Elvis Presley: 3 Biggest Takeaways From Riley Keough’s Interview About Lisa Marie Presley
Riley Keough sat down with Oprah Winfrey for an interview at Elvis Presley‘s Graceland to discuss her mother Lisa Marie Presley‘s new book, Into the Great Unknown. Lisa Marie recorded stories about her life with the intent of publishing a memoir. After Lisa Marie’s death in January 2023, her daughter Riley Keough was tasked with finishing the book. Here are 3 of the biggest takeaways from her interview with Winfrey about her mother’s recollections growing up Presley.
Riley Keough was ‘worried’ about her mother, Lisa Marie Presley
Lisa Marie Presley “worried” her daughter, Riley Keough, in the weeks before her death. Per The Hollywood Reporter, Keough told Oprah Winfrey, “The last three weeks that she was alive I was with her a few times that I felt worried.”
“I think there was always sort of an undertone for me. Because of this feeling that I was on borrowed time with her. But there were a couple of interactions with her that she felt detached in a way. A kind of a resignation,” Keough stated.
Lisa Marie Presley attended the Golden Globe Awards to watch Austin Butler take home a trophy for his work in Elvis on January 12, 2023. She appeared unsteady on her feet at the event. In two days, she was dead of cardiac arrest brought on by complications stemming from small bowel obstruction.
Lisa Marie Presley couldn’t let go of son Benjamin Keough’s body after his death
In From Here to the Great Unknown, Lisa Marie Presley admitted to keeping her son Benjamin Keough’s corpse on dry ice at her home. This was so Presley could grieve her son in a way she felt was best and figure out the logistics of his burial.
Riley Keough told Oprah Winfrey, “The moment my brother died, I was like, ‘this is the end of her,’ because they were so close. They were as close as Elvis was with his mother, and I just couldn’t imagine a world where she would make it without him.”
In the memoir, Presley described mourning her father, Elvis similarly. She said she felt a sense of closeness to his body, instead of fear.
Presley was just 9 when Elvis died. His body lay in state in Graceland’s music room. “I went down to where he was lying in the casket, just to be with him, to touch his face and hold his hand, to talk to him,” the book reads.

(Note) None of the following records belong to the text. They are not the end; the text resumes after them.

Machine-learning estimates, not calculations

| Formula | Functional | Remark | Result |
|---|---|---|---|
| bcc vanadium (111) deposited on orthorhombic lanthanum gallate (110) | ML-predicted r2SCAN+rVV10 | this method failed a lab check: work of separation | separation work 2.5 J m⁻² |
| R-3m Tl2O(0001) on Cmcm KCuO2(110) | ML-predicted r2SCAN+rVV10 | - | separation work 0.3 J m⁻² |
| cubic LaCd (100) deposited on bcc potassium (111) | ML-predicted r2SCAN+rVV10 | - | separation work 0.7 J m⁻² |
| Pm-3m LaSn3(110) on Fm-3m Li2Se(110) | ML-predicted r2SCAN+rVV10 | this method failed a lab check: work of separation | separation work 0.6 J m⁻² |
| Fd-3m HfW2(100) on Fd-3m SrPd2(110) | ML-predicted r2SCAN+rVV10 | - | separation work 3.6 J m⁻² |
| orthorhombic BaAg2 (112) deposited on cubic lanthanum monoselenide (100) | ML-predicted r2SCAN+rVV10 | - | separation work 1 J m⁻² |
| Pd(111) on Ti-ended Ti2GaC(0001) (211 MAX structure) | ML-predicted r2SCAN+rVV10 | this method has passed no lab check, and failed one on pairs that react | ideal work of separation (W_sep) 5.5 J m⁻² |
| cerium (001) in contact with tin dioxide (110) | ML-predicted r2SCAN+rVV10 | this method failed a lab check: a work of adhesion's change between two substrates | ideal work of separation (W_sep) 3.3 J m⁻² |
| Pnma GeS(001) on I41/amd In2S3(001) | ML-predicted r2SCAN+rVV10 | - | separation work 0.2 J m⁻² |
| Fm-3m YH2(111) on Im-3m Mo(100) | ML-predicted r2SCAN+rVV10 | - | separation work 2.9 J m⁻² |
| cubic calcium (110) deposited on cubic TmMg (100) | ML-predicted r2SCAN+rVV10 | - | separation work 1.6 J m⁻² |
| orthorhombic ruthenium diphosphide (101) deposited on rhombohedral copper aluminum oxide (01-12) | ML-predicted r2SCAN+rVV10 | - | separation work 1 J m⁻² |
| orthorhombic ruthenium diboride (001) deposited on tetragonal Nb4O5 (100) | ML-predicted r2SCAN+rVV10 | - | separation work 5 J m⁻² |
| cubic ScPd3 (111) deposited on hexagonal SrPd5 (0001) | ML-predicted r2SCAN+rVV10 | - | separation work 3.6 J m⁻² |
| P213 RhSi(110) on Cmce CoGe2(201) | ML-predicted r2SCAN+rVV10 | - | separation work 2.6 J m⁻² |
| hexagonal Mo2GaC (10-12) deposited on cubic hafnium nitride (100) | ML-predicted r2SCAN+rVV10 | - | separation work 2.7 J m⁻² |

“I asked him, ‘Why is this happening? Why are you doing this?’”
Riley Keough said she felt ‘frustrated’ toward Elvis Presley when she was younger
Elvis Presley was an enigma for Riley Keough, as he died years before she was born. Keough explained she didn’t understand her mother’s feelings about losing her father. It appears that Presley never fully got over his death.
“I had a mother who was kind of feeling like ‘how could you leave me’ in a sense, and I lived with that,” she said. “I was young, but I kind of related him to causing my mother to feel pain, so I remember being young and feeling frustrated that he did that.”
Keough inherited Graceland after her mother’s death. She now oversees the important historical home and irreplaceable treasures that draw half a million visitors each year to Memphis, Tennessee.
However, the home doesn’t appear to give Keough the same comfort it did her mother. Presley said in many different interviews that Graceland always felt at home when she would visit. It was one of the main reasons she continued to spend holidays in Memphis when she lived in California.
“I don’t want to come here usually, and I have to sort of force myself to come,” Keough told Winfrey. “And then once I’m here, I really feel a sense of closeness when I go sit in the meditation garden.”
Riley Keough’s interview with Oprah Winfrey aired on CBS. It can be streamed on Paramount Plus.